▶ **BRIEF**
Beneath this task are records; print exactly the stretch of them from the line with "PtNi7 (Fm-3m, #225)" through the line with "Within PBE, Fe6V6NbC8", both ends included.

▶ **Saved entries**
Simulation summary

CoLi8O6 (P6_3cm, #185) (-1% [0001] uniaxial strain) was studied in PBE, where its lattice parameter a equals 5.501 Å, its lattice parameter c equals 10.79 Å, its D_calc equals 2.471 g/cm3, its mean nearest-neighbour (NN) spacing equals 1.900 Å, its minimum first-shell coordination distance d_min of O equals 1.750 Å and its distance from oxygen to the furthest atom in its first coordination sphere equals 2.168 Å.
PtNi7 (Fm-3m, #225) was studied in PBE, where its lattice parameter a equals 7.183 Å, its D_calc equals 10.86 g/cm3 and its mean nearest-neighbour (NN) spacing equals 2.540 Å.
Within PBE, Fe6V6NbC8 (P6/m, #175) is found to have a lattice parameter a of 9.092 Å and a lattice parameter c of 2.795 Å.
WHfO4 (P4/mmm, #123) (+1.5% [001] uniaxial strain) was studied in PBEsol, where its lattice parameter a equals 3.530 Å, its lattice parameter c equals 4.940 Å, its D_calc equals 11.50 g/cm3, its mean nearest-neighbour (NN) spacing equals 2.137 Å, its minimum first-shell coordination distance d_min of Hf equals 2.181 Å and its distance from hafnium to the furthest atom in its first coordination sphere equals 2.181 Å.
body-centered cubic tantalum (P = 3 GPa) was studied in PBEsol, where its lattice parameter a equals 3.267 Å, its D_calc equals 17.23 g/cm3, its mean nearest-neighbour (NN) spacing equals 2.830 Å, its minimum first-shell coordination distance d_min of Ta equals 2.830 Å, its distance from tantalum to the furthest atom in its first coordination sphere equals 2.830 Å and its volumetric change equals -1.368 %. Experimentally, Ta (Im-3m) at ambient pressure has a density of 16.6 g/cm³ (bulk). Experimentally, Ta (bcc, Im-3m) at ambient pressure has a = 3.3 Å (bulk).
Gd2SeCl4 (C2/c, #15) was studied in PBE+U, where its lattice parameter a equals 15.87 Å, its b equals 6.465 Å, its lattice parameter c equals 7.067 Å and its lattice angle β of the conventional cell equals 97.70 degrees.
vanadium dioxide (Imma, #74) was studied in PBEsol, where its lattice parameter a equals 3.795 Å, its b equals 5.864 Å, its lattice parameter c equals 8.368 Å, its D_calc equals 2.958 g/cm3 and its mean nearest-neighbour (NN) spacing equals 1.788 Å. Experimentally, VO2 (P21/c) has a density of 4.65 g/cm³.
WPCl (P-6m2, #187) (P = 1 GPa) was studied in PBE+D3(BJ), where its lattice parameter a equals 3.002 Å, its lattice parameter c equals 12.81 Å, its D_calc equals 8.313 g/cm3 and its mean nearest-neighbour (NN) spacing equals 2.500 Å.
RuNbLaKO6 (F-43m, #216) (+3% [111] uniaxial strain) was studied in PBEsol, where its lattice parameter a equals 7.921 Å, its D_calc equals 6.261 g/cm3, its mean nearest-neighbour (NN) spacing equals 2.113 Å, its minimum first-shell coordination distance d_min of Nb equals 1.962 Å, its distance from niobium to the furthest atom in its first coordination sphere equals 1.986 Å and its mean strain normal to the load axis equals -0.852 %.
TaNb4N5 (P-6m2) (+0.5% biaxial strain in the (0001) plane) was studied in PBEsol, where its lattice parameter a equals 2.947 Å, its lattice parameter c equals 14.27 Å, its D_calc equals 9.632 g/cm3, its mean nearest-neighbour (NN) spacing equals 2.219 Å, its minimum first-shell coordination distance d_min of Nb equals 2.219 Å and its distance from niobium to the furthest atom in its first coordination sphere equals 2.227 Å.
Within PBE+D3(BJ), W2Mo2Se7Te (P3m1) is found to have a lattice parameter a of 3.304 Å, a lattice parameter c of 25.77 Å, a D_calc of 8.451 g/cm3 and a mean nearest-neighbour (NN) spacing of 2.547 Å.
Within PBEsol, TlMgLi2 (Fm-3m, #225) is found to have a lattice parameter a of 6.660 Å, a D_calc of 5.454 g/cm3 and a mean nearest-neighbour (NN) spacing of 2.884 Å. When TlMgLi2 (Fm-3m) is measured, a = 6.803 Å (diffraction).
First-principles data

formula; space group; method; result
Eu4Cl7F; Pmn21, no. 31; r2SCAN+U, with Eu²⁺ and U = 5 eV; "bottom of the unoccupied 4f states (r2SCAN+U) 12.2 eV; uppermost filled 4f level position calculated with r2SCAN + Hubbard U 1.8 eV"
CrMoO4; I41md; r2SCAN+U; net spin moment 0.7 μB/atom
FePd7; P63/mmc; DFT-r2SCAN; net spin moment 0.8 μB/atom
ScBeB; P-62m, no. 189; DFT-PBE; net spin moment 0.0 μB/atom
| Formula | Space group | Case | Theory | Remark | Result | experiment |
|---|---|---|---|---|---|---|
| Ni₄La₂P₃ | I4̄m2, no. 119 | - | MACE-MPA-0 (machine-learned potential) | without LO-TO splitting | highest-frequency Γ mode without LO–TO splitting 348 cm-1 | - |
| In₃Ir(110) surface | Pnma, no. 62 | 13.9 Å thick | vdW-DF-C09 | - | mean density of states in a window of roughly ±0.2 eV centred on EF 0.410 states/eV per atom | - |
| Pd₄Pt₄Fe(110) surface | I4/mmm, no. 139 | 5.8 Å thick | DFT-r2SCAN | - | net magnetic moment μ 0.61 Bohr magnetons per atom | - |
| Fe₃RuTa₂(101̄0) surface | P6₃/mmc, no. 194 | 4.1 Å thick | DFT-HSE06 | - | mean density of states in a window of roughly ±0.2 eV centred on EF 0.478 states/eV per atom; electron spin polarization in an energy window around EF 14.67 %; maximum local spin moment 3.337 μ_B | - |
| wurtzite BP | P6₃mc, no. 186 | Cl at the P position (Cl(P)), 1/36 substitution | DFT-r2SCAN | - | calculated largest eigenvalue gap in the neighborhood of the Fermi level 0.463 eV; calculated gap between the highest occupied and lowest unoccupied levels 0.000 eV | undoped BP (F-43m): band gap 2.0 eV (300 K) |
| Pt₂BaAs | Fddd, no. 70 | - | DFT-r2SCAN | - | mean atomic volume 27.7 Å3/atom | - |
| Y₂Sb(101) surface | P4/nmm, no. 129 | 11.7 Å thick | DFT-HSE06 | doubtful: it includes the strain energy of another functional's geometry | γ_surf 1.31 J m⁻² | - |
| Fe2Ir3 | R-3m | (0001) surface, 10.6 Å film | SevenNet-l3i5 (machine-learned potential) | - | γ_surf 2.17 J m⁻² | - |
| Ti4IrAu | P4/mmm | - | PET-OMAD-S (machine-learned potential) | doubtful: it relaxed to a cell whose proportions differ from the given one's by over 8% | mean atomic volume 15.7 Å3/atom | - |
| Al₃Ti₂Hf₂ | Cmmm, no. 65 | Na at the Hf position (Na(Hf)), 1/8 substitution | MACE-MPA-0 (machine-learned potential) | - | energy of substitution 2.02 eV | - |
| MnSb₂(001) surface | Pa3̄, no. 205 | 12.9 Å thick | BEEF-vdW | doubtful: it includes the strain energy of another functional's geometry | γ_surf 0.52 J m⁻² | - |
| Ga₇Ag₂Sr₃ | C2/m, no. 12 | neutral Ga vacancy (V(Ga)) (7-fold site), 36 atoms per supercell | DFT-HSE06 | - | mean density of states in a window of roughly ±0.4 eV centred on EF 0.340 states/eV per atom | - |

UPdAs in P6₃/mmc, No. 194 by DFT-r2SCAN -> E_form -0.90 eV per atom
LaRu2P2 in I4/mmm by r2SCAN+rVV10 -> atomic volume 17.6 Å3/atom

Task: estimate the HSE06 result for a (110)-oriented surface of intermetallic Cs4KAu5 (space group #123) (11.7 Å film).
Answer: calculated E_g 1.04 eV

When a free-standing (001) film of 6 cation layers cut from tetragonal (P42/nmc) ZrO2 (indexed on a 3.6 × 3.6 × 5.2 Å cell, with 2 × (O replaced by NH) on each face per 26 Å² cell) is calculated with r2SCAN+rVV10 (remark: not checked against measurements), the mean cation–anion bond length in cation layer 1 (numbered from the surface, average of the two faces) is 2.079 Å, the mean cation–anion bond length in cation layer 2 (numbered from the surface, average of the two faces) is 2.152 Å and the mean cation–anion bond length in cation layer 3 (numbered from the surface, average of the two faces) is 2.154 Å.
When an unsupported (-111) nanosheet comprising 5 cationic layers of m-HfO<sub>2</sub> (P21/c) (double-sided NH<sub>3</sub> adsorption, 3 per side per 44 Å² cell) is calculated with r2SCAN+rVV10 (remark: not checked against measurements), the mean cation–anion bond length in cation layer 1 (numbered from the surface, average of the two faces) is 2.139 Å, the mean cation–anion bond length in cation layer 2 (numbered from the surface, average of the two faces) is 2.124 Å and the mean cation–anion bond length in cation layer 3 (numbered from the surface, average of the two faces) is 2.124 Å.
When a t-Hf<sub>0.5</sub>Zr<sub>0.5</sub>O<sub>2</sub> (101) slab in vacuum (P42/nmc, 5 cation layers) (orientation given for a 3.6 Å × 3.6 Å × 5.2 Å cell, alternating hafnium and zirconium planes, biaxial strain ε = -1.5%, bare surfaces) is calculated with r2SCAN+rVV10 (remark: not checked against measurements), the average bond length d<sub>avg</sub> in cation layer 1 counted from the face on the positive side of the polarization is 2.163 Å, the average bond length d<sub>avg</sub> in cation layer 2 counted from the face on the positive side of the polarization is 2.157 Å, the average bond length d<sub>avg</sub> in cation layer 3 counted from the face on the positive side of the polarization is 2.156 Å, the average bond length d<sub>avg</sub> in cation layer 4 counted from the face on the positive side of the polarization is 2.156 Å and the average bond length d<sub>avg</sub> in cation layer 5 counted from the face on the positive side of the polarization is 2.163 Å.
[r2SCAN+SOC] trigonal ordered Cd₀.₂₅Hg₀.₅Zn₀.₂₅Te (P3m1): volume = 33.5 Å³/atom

▶ **WRITTEN ANSWER**
PtNi7 (Fm-3m, #225) was studied in PBE, where its lattice parameter a equals 7.183 Å, its D_calc equals 10.86 g/cm3 and its mean nearest-neighbour (NN) spacing equals 2.540 Å.
Within PBE, Fe6V6NbC8 (P6/m, #175) is found to have a lattice parameter a of 9.092 Å and a lattice parameter c of 2.795 Å.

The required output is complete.